On Wednesday, Feb. 15, 2023, we lost a bright light, an unstoppable, unforgettable force of nature. His work across many industries, through various organizations, with several civic coalitions, alongside HBCUs and Atlanta public schools, in partnerships with corporate foundations, and effectively working with elected officials at the city, state, and federal levels of government always included advocating for underserved communities, and especially for youth. As a member and former Chairman of 100 Black Men of Atlanta, Inc. and Chairman of 100 Black Men of America, Inc., Mr. Dortch was an active member for over 37 years.
“As the members of 100 Black Men of America, Inc. and friends from around the globe mourn the loss of Thomas W. Dortch, Jr., we will forever honor his legacy through mentorship and service to our communities,” stated Albert E. Dotson, Jr., Vice Chairman, 100 Black Men of America, Inc.
During his tenure, which included multiple terms as Chairman of the Board (from 1994 -2004 and 2017 – 2023), many milestones were achieved by the organization. Thomas W. Dortch, Jr. proclaimed in 1994 that the organization’s work be focused in four areas: Mentoring, Education, Health & Wellness, and Economic Empowerment. After meetings with the U.S. Secretaries of Education the Hon. Richard Riley and Rod Paige and their staff, and strategic analysis by the 100’s National Chairs of Education, Mr. Dortch directed the 100 Chapters to elevate their engagement with our public education systems. These efforts led to chapters across the 100 network either chartering schools or working in partnership with local schools to maximize learning outcomes.
His passion to help young people live out their dreams fueled his vision to expand the organization’s reach. Through the corporate and community partnerships developed by Thomas W. Dortch, Jr. the organization has grown over the years. This growth has included the expansion of 100 Black Men Chapters globally that deliver unique programs, addressing specific needs in their local communities. Chairman Dortch had an unwavering belief and commitment to the 100’s proven blueprint — a model for mentoring and developing young people into future leaders — a strategy grounded in surrounding youth with a positive network and exposing them to experiences and possibilities. Throughout 100 Black Men of America, Inc.’s history, the organization has been recognized for its powerful and impactful outcomes that empower youth and communities in which they live.
Understanding the life-changing impact that mentors can have on a young person, Mr. Dortch worked to grow the organization by four times its size, expanding the mentoring movement beyond U.S. boarders. Accessing his network of corporate partners, Dortch was able to grow the resources of the 100 and move from a single staff person in a workshare space to the 100 having its own debt-free building, fully staffed and serving the growing network of chapters. Mr. Dortch’s leadership in multiplying mentors has been recognized by Presidents George H.W. Bush, William J. Clinton, and Barack H. Obama.
From leading grassroots voter registration efforts to campaigns for desegregating public schools, and always working for greater economic justice, Thomas W. Dortch, Jr. just does not stop working to make a difference in the lives of others.

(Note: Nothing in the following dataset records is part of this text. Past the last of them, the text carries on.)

DFT results

formula & space group & system & method & remark & result & lab value \\
\hline
cubic LaTiO3 & No. 221 & at 16 GPa & SCAN & - & DOS near EF (about ±0.2 eV) 0.369 states/eV per atom & - \\
CuSb & P21/m & at 8 GPa & LDA & - & DOS near EF (about ±0.2 eV) 0.386 states/eV per atom; Fermi-surface average of vF 9.986 10⁵ m/s & - \\
Ru2CoNiAl4 & No. 99 & on the lattice of Ru2PtNiAl4 & HISS+SOC & - & DOS near EF (about ±0.2 eV) 0.213 states/eV per atom & - \\
Ti6Ga2C & No. 139 & on the lattice of V6Ga2C & r2SCAN & - & DOS near EF (about ±0.2 eV) 0.881 states/eV per atom & - \\
SiSe & No. 216 & - & vdW-DF & - & DOS near EF (about ±0.2 eV) 0.264 states/eV per atom; Fermi-surface average of vF 3.881 10⁵ m/s; total-energy difference E − E_Cmc21 615.2 meV/atom & - \\
V4N & No. 221 & -1% biaxial strain in the (110) plane & HSE06 & - & DOS near EF (about ±0.2 eV) 0.545 states/eV per atom; strain energy per atom -11.36 meV/atom; half-trace of the in-plane stress tensor (compression negative) 6.010 GPa & - \\
MgHfPtZn & No. 131 & - & WC & - & DOS near EF (about ±0.2 eV) 0.468 states/eV per atom & - \\
Ca3Ga4Pb2 & C2/m & - & PBEsol & - & DOS near EF (about ±0.2 eV) 0.317 states/eV per atom & - \\
A15 Ti3Ir & Pm-3n & -1% uniaxial strain along [001] & LDA & - & DOS near EF (about ±0.2 eV) 1.348 states/eV per atom; strain energy per atom 0.238 meV/atom; uniaxial tensile stress (negative in compression) -0.577 GPa & - \\
Sb3AsSeS2 & No. 8 & - & r2SCAN+rVV10 & doubtful & DOS near EF (about ±0.2 eV) 0.074 states/eV per atom & - \\
SrCoNi4 & No. 187 & on the lattice of SrPtNi4 & OFR2 & - & DOS near EF (about ±0.2 eV) 1.376 states/eV per atom; spin polarisation of the electronic states near the Fermi level -78.39 %; max. atomic spin moment ms 1.843 μB & - \\
SbBN2 & No. 11 & - & SOGGA & doubtful & DOS near EF (about ±0.2 eV) 0.095 states/eV per atom & - \\
CuZnSi2O6 & P3m1 & - & r2SCAN & - & DOS near EF (about ±0.2 eV) 0.167 states/eV per atom; spin polarisation of the electronic states near the Fermi level -96.20 %; max. atomic spin moment ms 0.656 μB & - \\
Ir3Ge & No. 221 & on the lattice of Ni3Ge & r2SCAN & - & DOS near EF (about ±0.2 eV) 0.761 states/eV per atom; Fermi-surface average of vF 3.568 10⁵ m/s; G_VRH 300.3 GPa; Hill Young's modulus EH 813.3 GPa; elastic tensor component C11 1155 GPa; elastic tensor component C12 814.7 GPa & - \\
CdHfRh4Zn2 & No. 123 & - & MS-PBEl & - & DOS near EF (about ±0.2 eV) 0.354 states/eV per atom & - \\
TiZn7 & No. 225 & - & WC & - & DOS near EF (about ±0.2 eV) 0.687 states/eV per atom & - \\
WAs & No. 129 & on the lattice of WSi & PBEsol & - & DOS near EF (about ±0.2 eV) 0.393 states/eV per atom; Fermi-surface average of vF 7.055 10⁵ m/s; polycrystalline Poisson's ratio ν (Hill average) 0.283; aggregate compressional wave velocity VP 6.031 km/s; S-wave velocity of the polycrystalline material 3.316 km/s; elastic Debye temperature θD 457.2 K & - \\
Ta2WS4Se2 & No. 156 & - & r2SCAN+D3(BJ) & - & DOS near EF (about ±0.2 eV) 0.571 states/eV per atom & - \\
BaCrF6 & No. 225 & on the lattice of SrCrF6 & SCAN+rVV10 & - & DOS near EF (about ±0.2 eV) 0.964 states/eV per atom; spin polarisation of the electronic states near the Fermi level 100 %; max. atomic spin moment ms 1.950 μB & - \\
MoNi2Zn & No. 123 & - & AM05 & - & DOS near EF (about ±0.2 eV) 0.689 states/eV per atom; Fermi-surface average of vF 3.704 10⁵ m/s & - \\
Pd4Co3Sn2 & No. 12 & - & r2SCAN & - & DOS near EF (about ±0.2 eV) 0.531 states/eV per atom; spin polarisation of the electronic states near the Fermi level -45.01 %; max. atomic spin moment ms 1.877 μB & - \\
MoRu2B4 & No. 71 & on the lattice of MoFe2B4 & LDA & - & DOS near EF (about ±0.2 eV) 0.492 states/eV per atom & - \\
Au2SnSb2 & No. 166 & +3% biaxial strain in the (0001) plane & r2SCAN+SOC & - & DOS near EF (about ±0.2 eV) 0.461 states/eV per atom & - \\
TiSi3NbC5 & No. 156 & - & SCAN & - & DOS near EF (about ±0.2 eV) 0.292 states/eV per atom & - \\
Hf2Si & No. 140 & +1.5% uniaxial strain along [100] & HSE06 & - & DOS near EF (about ±0.2 eV) 0.245 states/eV per atom & - \\
Ti3GeO & No. 221 & on the lattice of Ti3PbO & HSE06 & - & DOS near EF (about ±0.2 eV) 0.432 states/eV per atom; spin polarisation of the electronic states near the Fermi level 0.92 %; max. atomic spin moment ms 1.101 μB & - \\
CoNi & No. 51 & at 20 GPa & HSE12 & - & DOS near EF (about ±0.2 eV) 0.353 states/eV per atom; spin polarisation of the electronic states near the Fermi level -47.49 %; max. atomic spin moment ms 2.138 μB & CoNi (Fm-3m) at ambient pressure: ordered moment 1.8 μB (for Co, neutron diffraction) \\
Ti2VNi3 & No. 166 & - & LDA (VWN) & - & DOS near EF (about ±0.2 eV) 1.380 states/eV per atom & - \\
Sb2Al2NAs3 & P-4m2 & - & LAK & - & DOS near EF (about ±0.2 eV) 0.421 states/eV per atom & - \\
TiTaCo2Al4 & No. 25 & +1.5% biaxial strain in the (010) plane & vdW-DF-C09 & - & DOS near EF (about ±0.2 eV) 0.463 states/eV per atom & - \\
SrTiNiAs2 & No. 119 & - & LDA & - & DOS near EF (about ±0.2 eV) 0.222 states/eV per atom & - \\
Au2NbSe & R-3m & - & vdW-DF3-opt2 & - & DOS near EF (about ±0.2 eV) 0.676 states/eV per atom; Fermi-surface average of vF 3.779 10⁵ m/s & - \\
First-principles data

PBEsol gives MgGa2(110) [I4/mmm, tetragonal] (8.6 Å thick) a surface formation energy of 0.64 J m⁻².
PBEsol predicts that Ba2Ag(10-10) [P-3m1, trigonal] (16.4 Å thick) has an E_vac − EF of 2.34 eV.
r2SCAN+SOC predicts that NiAg2Al5 [R3m, rhombohedral] has a DOS near EF (about ±0.4 eV) of 0.406 states/eV per atom.
r2SCAN+D3(BJ)-ATM gives GaTaO4(110) [I41md, tetragonal] (11.6 Å thick) an EA of 5.08 eV.
r2SCAN predicts that a Zr-for-Hf substitution in Hf2Ta2AlC3 [P63/mmc, hexagonal] (25% Zr-doped) has a lattice constant a of 3.195 Å, a lattice constant c of 24.47 Å, an average of the 6 shortest interatomic distances from the doping site of 2.328 Å and a relative change in mean atomic volume of 0.571 %.
HSE06 predicts that FeOs2RuAl8 [Pm, monoclinic] has a DOS near EF (about ±0.4 eV) of 0.209 states/eV per atom, a near-EF spin polarization of 4.35 % and a largest atomic spin magnetic moment of 2.311 μB.
MACE-MPA-0 (machine-learned potential) predicts that Ga8As3PSb4 [R-3m, rhombohedral] has an E_form of -0.01 eV per atom.
MACE-MPA-0 (machine-learned potential) predicts that a neutral Nb vacancy (site 2 of 3) in Nb4WCr3N4 [Amm2] (24-atom cell, from the pure elements) has a defect formation energy of 2.48 eV.
rVV10 predicts that the (001) surface of RuRh4 [I4/m] (3.8 Å film) has an E_vac − EF of 5.43 eV.
r2SCAN gives a Ga-for-Li substitution in Li2BaMg2Si2 [R-3m, rhombohedral] (1/14 substitution) a lattice constant a of 4.547 Å, a lattice constant c of 26.35 Å, an average of the 6 shortest interatomic distances from the doping site of 2.817 Å and a relative change in mean atomic volume of -0.263 %.
r2SCAN predicts that a Rb-for-Ba substitution in Ruddlesden-Popper Ba2ZrO4 (1/10 substitution) has a lattice constant a of 4.201 Å, a lattice constant c of 13.49 Å, an average of the 9 shortest interatomic distances from the doping site of 3.012 Å and a relative change in mean atomic volume of 0.319 %.
LDA gives a neutral Te-site vacancy (site 2 of 2) in ordered HgSe0.25Te0.75 [Pmn21, orthorhombic] (32-atom simulation cell) a computed gap between the highest occupied and lowest unoccupied levels of 0.140 eV.
r2SCAN+SOC predicts that Mg4IrCu2 [R-3m] has a DOS near EF (about ±0.2 eV) of 0.427 states/eV per atom.
PET-OMat-S (machine-learned potential) predicts that InAl4P2As3 [Cm, monoclinic] has an E_form of -0.47 eV per atom.
rMS-RPBEl gives a neutral Ru-site vacancy in Ta2W2Ru [I4/mmm, tetragonal] (25-atom cell, chemical potentials of the pure elements) (remark: doubtful: it includes the strain energy of another functional's geometry) a defect formation energy of 2.40 eV.
EAM (force field) predicts that WCo2Al [P4/mmm, tetragonal] has a c44 of 81.45 GPa, a VRH Poisson's ratio of 0.340, a longitudinal sound speed in the polycrystalline material of 4.441 km s⁻¹, a transverse sound velocity vt of the polycrystalline aggregate of 2.186 km s⁻¹ and a θD from elastic constants of 304.6 K.
HISS gives In2S3(100) [Imm2, orthorhombic] (11.8 Å thick) a valence band maximum below the vacuum level of 7.60 eV.
r2SCAN predicts that a neutral interstitial H atom in MgZn6O7 [R3, rhombohedral] (28-atom cell, chemical potentials of the pure elements) has a defect formation energy of 1.62 eV.
LDA predicts that W3Se5S [Cm, monoclinic] (remark: doubtful: it includes the strain energy of another functional's geometry) has an E_form of -0.66 eV per atom.
r2SCAN predicts that a neutral W-site vacancy (site 2 of 2) in TiNb2WC2 [Pm, monoclinic] (24-atom simulation cell) has an average outward displacement of the defect's nearest neighbors of 0.056 Å and a maximum host-atom displacement of 0.130 Å.
r2SCAN gives a neutral C vacancy (next to 6 V) in Ta3V2C5 [R-3m] (40-atom cell) a DOS near EF (about ±0.4 eV) of 0.418 states/eV per atom.
LAK predicts that a neutral Pt-site vacancy in NbPtS3Se [Pm, monoclinic] (24-atom simulation cell) has a DOS near EF (about ±0.4 eV) of 0.075 states/eV per atom.
PET-OMat-S (machine-learned potential) gives a Cd-for-Ag substitution in AgHg2GaS4 [I-42m, tetragonal] (1/4 substitution) a substitution energy E_sub of -0.62 eV.
HSE06 predicts that Ta2Ru3IrAl2(110) [P4mm, tetragonal] (8.7 Å thick) (remark: doubtful: it includes the strain energy of another functional's geometry) has a surface formation energy of 2.28 J m⁻².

antipolar o-ZrO$_2$ (100) film (Pbca, freestanding, 6 cation layers thick), indexed with a = 10.1 Å, b = 5.3 Å, c = 5.1 Å, 1 × (O → 2 Cl) per 27 Å² surface cell on each side / r2SCAN on r2SCAN+rVV10 geometries (remark: not checked against measurements) / E$_{surf}$ (mean of both faces, relative to the crystal and free HCl and H2O at 0 K): 1.01 J/m2 / energy with respect to the bulk monoclinic (P21/c) phase and isolated HCl and H$_2$O molecules at 0 K: 321.6 meV per cation / energy of the parent bulk crystal relative to the bulk monoclinic (P21/c) phase: 39.8 meV per cation / ΔE$_{rxn}$ per O exchanged for 2 Cl (clean-slab reference, HCl consumed, H$_2$O formed, negative if favored): -1.446 eV / absolute electrostatic potential energy difference between the vacuum regions on either side of the slab: 0.00 eV
free-standing (100) slab of monoclinic (P21/c) HfO$_2$ with 6 cation layers, each face losing 2 O per 27 Å² and gaining 2 F for every O lost / r2SCAN on r2SCAN+rVV10 geometries (remark: not checked against measurements) / E$_{surf}$ (mean of both faces, relative to the crystal and free HF and H2O at 0 K): -0.97 J/m2 / energy with respect to the bulk monoclinic (P21/c) phase and isolated HF and H$_2$O molecules at 0 K: -274.0 meV per cation / ΔE$_{rxn}$ per O exchanged for 2 F (clean-slab reference, HF consumed, H$_2$O formed, negative if favored): -2.490 eV / absolute electrostatic potential energy difference between the vacuum regions on either side of the slab: 0.00 eV
free-standing ($\bar{1}$11) slab of monoclinic (P21/c) Hf$_{0.5}$Zr$_{0.5}$O$_2$ with 5 cation layers, cations ordered in alternating Hf and Zr planes, 1 H$_2$O per surface, in-plane cell area 44 Å² / r2SCAN on r2SCAN+rVV10 geometries (remark: the same calculation in r2SCAN+rVV10 missed its lab check) / E$_{surf}$ (mean of both faces, relative to the crystal and free H2O at 0 K): 0.65 J/m2 / energy of adsorption on the initially bare film, per H$_2$O (negative when energetically favoured): -1.494 eV
a free-standing (10-10) film of 3 cation layers cut from wurtzite (P63mc) ZnO, bare / one-shot HSE06 on r2SCAN+rVV10 orbitals and geometries (remark: not checked against measurements) / E$_{surf}$ (mean of both faces): 1.00 J/m2 / energy referenced to the bulk hexagonal wurtzite (P63mc) crystal: 348.7 meV per cation
cubic Ag (metallic silver) (Fm$\bar{3}$m), (7 7 $\bar{1}$) face, miscut from (110), without reconstruction / GGA-PBEsol (remark: not checked against measurements) / E$_{surf}$: 1.17 J/m2
orthorhombic IrSi (iridium monosilicide) (Pnma), (102) surface, outer planes as cut: Si/Ir/Ir/Si at depths of 0.0/0.6/1.1/1.7 Å, axes: 5.6 × 3.3 × 6.3 Å / rev-vdW-DF2 (remark: not checked against measurements) / E$_{surf}$: 2.87 J/m2
a free-standing (001) film of 10 cation layers cut from α-PbO2-type (Pbcn) GeO2, indexed on a 4.3 × 5.3 × 4.8 Å cell, bare / r2SCAN on r2SCAN+rVV10 geometries (remark: not checked against measurements) / E$_{surf}$ (mean of both faces): 1.57 J/m2 / E − E$_{bulk}$(rutile, P42/mnm): 333.6 meV per cation / excess energy of the underlying bulk polymorph over bulk rutile (P42/mnm): 108.8 meV per cation / absolute electrostatic potential energy difference between the vacuum regions on either side of the slab: 0.00 eV
suspended 6-cation-layer-thick TiO$_2$ membrane cut parallel to the (001) plane of anatase (I41/amd), 2×2 supercell, 2 × (O adsorbed as peroxide) per 57 Å² cell on each surface / one-shot HSE06 on r2SCAN+rVV10 orbitals and geometries (remark: not checked against measurements) / E$_{surf}$ (mean of both faces, relative to the crystal and free O2 at 0 K): 1.19 J/m2 / energy change on O$_2$ uptake by the bare film to form peroxide, per oxygen atom added (negative if favored): 0.184 eV / IE shift vs. bare film (from bulk E$_v$, avg. of both faces): 0.63 eV
unsupported (001) thin film of β-phase (C2/m) Ga$_2$O$_3$ with a thickness of 5 cation layers, indices in the a, b, c = 12.2, 3.0, 5.8 Å setting, adsorbate-free / LDA on r2SCAN+rVV10 geometries (remark: not checked against measurements) / E$_{surf}$ (mean of both faces): 1.63 J/m2 / energy relative to the bulk β (C2/m) phase: 379.4 meV per cation / absolute electrostatic potential energy difference between the vacuum regions on either side of the slab: 0.12 eV
free-standing α-Al$_2$O$_3$(11$\bar{2}$0) slab (corundum, R$\bar{3}$c) with 10 cation layers, indices in the a, b, c = 4.8, 4.8, 13.0 Å setting, adsorbate-free / r2SCAN+rVV10 (remark: not checked against measurements) / E$_{surf}$ (mean of both faces): 2.53 J/m2 / energy relative to the bulk α (corundum, R-3c) phase: 281.0 meV per cation / absolute electrostatic potential energy difference between the vacuum regions on either side of the slab: 0.00 eV
MoSi$_2$ (moly disilicide), (3 2 $\bar{3}$) face, C11b structure, unreconstructed, vicinal to (110) / LDA on rescaled PBEsol geometries (remark: not checked against measurements) / E$_{surf}$: 2.75 J/m2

SnSi4C2Ge3 (Imm2) by GAM → calculated E_gap 0.00 eV
Ba5Zn3Cd3 (P-6m2) by HSE06 (remark: doubtful: it includes the strain energy of another functional's geometry) → energy of mixing ΔE_mix (reference states: Ba5Zn6 and Ba5Cd6, both in space group P-6m2) -5.315 meV/atom
Cu2Cr3SbSe8 (R-3m), point defect H_i^×, relative to the pure elements, supercell of 28 atoms by MACE-MPA-0 (machine-learned potential) → E_form 0.52 eV
ScRh4Ga3 (R-3m), (10-10) surface, 3.7 Å film by HSEsol → work function φ 4.40 eV
TiRuPtAl (P4mm), point defect Nb_Ti, site fraction 1/8 by HSE06 → average DOS within approximately ±0.4 eV of the Fermi level 0.361 states/eV per atom
L-Mg2NF, point defect P_N, site fraction 1/10 by HSE06 → ΔE_sub 2.20 eV
Mo4Co4GeSi3 (C2), point defect Al_Si (site 1 of 2), site fraction 1/9 by PBEsol → ΔE_sub 0.34 eV
Rb2AgCl7 (C2/m) by PBEsol → E_form -1.01 eV/atom
MoPt2Si3 (Pmc21), point defect Sn_Si (next to 1 Mo, 5 Pt and 2 Si), site fraction 1/12 by r²SCAN+SOC → ΔE_sub 1.12 eV
Ag2Al (P-62m) by WC → average DOS within approximately ±0.4 eV of the Fermi level 0.268 states/eV per atom
(110)-oriented TiS surface (I41md), film thickness 11.3 Å by HISS → E_vac − E_CBM 2.68 eV
H4CoO2Br2 (C2/m), point defect S_Br, site fraction 1/6 by TM → total spin magnetic moment of the cell 8 μB, largest on-site spin moment 2.562 μB
SrGe2P2 (R-3m), sheet, 2 layers by rVV10 → cleavage energy 0.74 J m-2
(100)-oriented In3Al2AsSb4 surface (C2), film thickness 14.9 Å by PBEsol → surface energy σ 0.65 J m-2
HfPdCuSi2 (I-4m2) by LDA (remark: doubtful: it includes the strain energy of another functional's geometry) → E_form -0.64 eV/atom
(10-11)-oriented Y4SeS2 surface (R-3m), film thickness 13.3 Å by BEEF-vdW → average DOS within approximately ±0.2 eV of the Fermi level 0.706 states/eV per atom
TlCdCrCl6 (P312), point defect V_Cl^×, cell size N_atoms = 27 by PBE0-1/3 → calculated highest occupied to lowest unoccupied eigenvalue gap 4.017 eV, total spin magnetic moment of the cell 10 μB, largest on-site spin moment 3.600 μB
NiAu2Zn3 (P4/mmm) by HSE06 → calculated E_gap 0.00 eV
Cs3Bi3S3Te2Se (Cm) by PBEsol → mean atomic volume 33.4 Å³ per atom
MgPSe3 (R-3), sheet, 1-layer by rVV10 (remark: doubtful: two programs disagree under rVV10) → me* 0.42 m_0
Zr5SnGe2 (Fmmm), point defect Al_Sn, site fraction 1/4 by r2SCAN → average DOS within approximately ±0.4 eV of the Fermi level 0.925 states/eV per atom
Fe6Co3PtNi2 (P4/mmm), point defect Pd_Ni, with 25% palladium by r2SCAN → average DOS within approximately ±0.4 eV of the Fermi level 0.627 states/eV per atom, spin polarization near the Fermi level -58.92 %, total spin magnetic moment of the cell 48.85 μB, largest on-site spin moment 3.049 μB
Li2FeAlO4 (Pmn21), point defect N_O (site 2 of 3), site fraction 1/16 by PBEsol → lattice constant a 6.198 Å, b-axis lattice constant 5.532 Å, cell parameter along the c axis 4.876 Å, mean dopant–neighbour distance over the 4 closest atoms 1.920 Å, per-atom volume change ΔV/V0 -0.245 %
(100)-oriented Ag2InBS4 surface (I-4), film thickness 5.5 Å by HSE06 → calculated E_gap 2.13 eV
(001)-oriented Ti3Nb2C2N3 surface (I4/mmm), film thickness 10.8 Å by PET-OMAD-S (machine-learned potential) → surface energy σ 2.17 J m-2
NaBa3N (P63/mmc) by r2SCAN → average DOS within approximately ±0.4 eV of the Fermi level 0.719 states/eV per atom
Sr2IrCdIn (Cm) by HSE06 → calculated E_gap 0.00 eV
(010)-oriented K2S2O5 surface (P21/m), film thickness 6.1 Å by HISS → E_vac − E_VBM 6.86 eV
W2IrCo (P4/mmm), point defect Ir_W^×, relative to the pure elements, supercell of 32 atoms by BEEF-vdW → E_form -0.14 eV
Mg2CdO3 (C2/c) by MACE-MPA-0 (machine-learned potential) → Voigt–Reuss–Hill shear modulus 73.18 GPa, isotropic Young's modulus in the Voigt–Reuss–Hill (VRH) scheme 186.0 GPa, νH 0.271, longitudinal sound speed in the polycrystalline material 6.670 km/s, polycrystalline shear wave velocity 3.741 km/s, ΘD (elastic) 556.3 K
Al4CO4 (Cmc21), point defect Mo_Al (site 1 of 3), site fraction 1/24 by PBEsol (remark: doubtful) → largest on-site spin moment 0.459 μB
ScCoPdAl (F-43m), (110) surface, 6.5 Å film by PBEsol → average DOS within approximately ±0.2 eV of the Fermi level 0.789 states/eV per atom, spin polarization near the Fermi level 1.22 %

In his later years he has written extensively on racial inequality and social change, shining a light on the inequities that vulnerable populations face daily. Chairman Dortch has been in good trouble and his continuous unwavering efforts should inspire us all to continue to fight for underserved communities living with health disparities, education inequality, over policing, and more.
The arc of Tommy’s life has demonstrated that you can be successful in business and continuously serve your community. You can educate and empower others and give voice to the voiceless by speaking truth to power, all while mentoring the next generation of leaders. Every area of his life that he dedicated to public service is important but mentoring youth was his passion. It comes across crystal clear in his book The Miracles of mentoring: How to Encourage and Lead Future Generations.
Chairman Thomas W. Dortch, Jr. was a changemaker and is a legend within the African American community. He will be missed but never forgotten. His leadership will remain an inspiration for generations to come.
Details of the funeral arrangements will be forthcoming.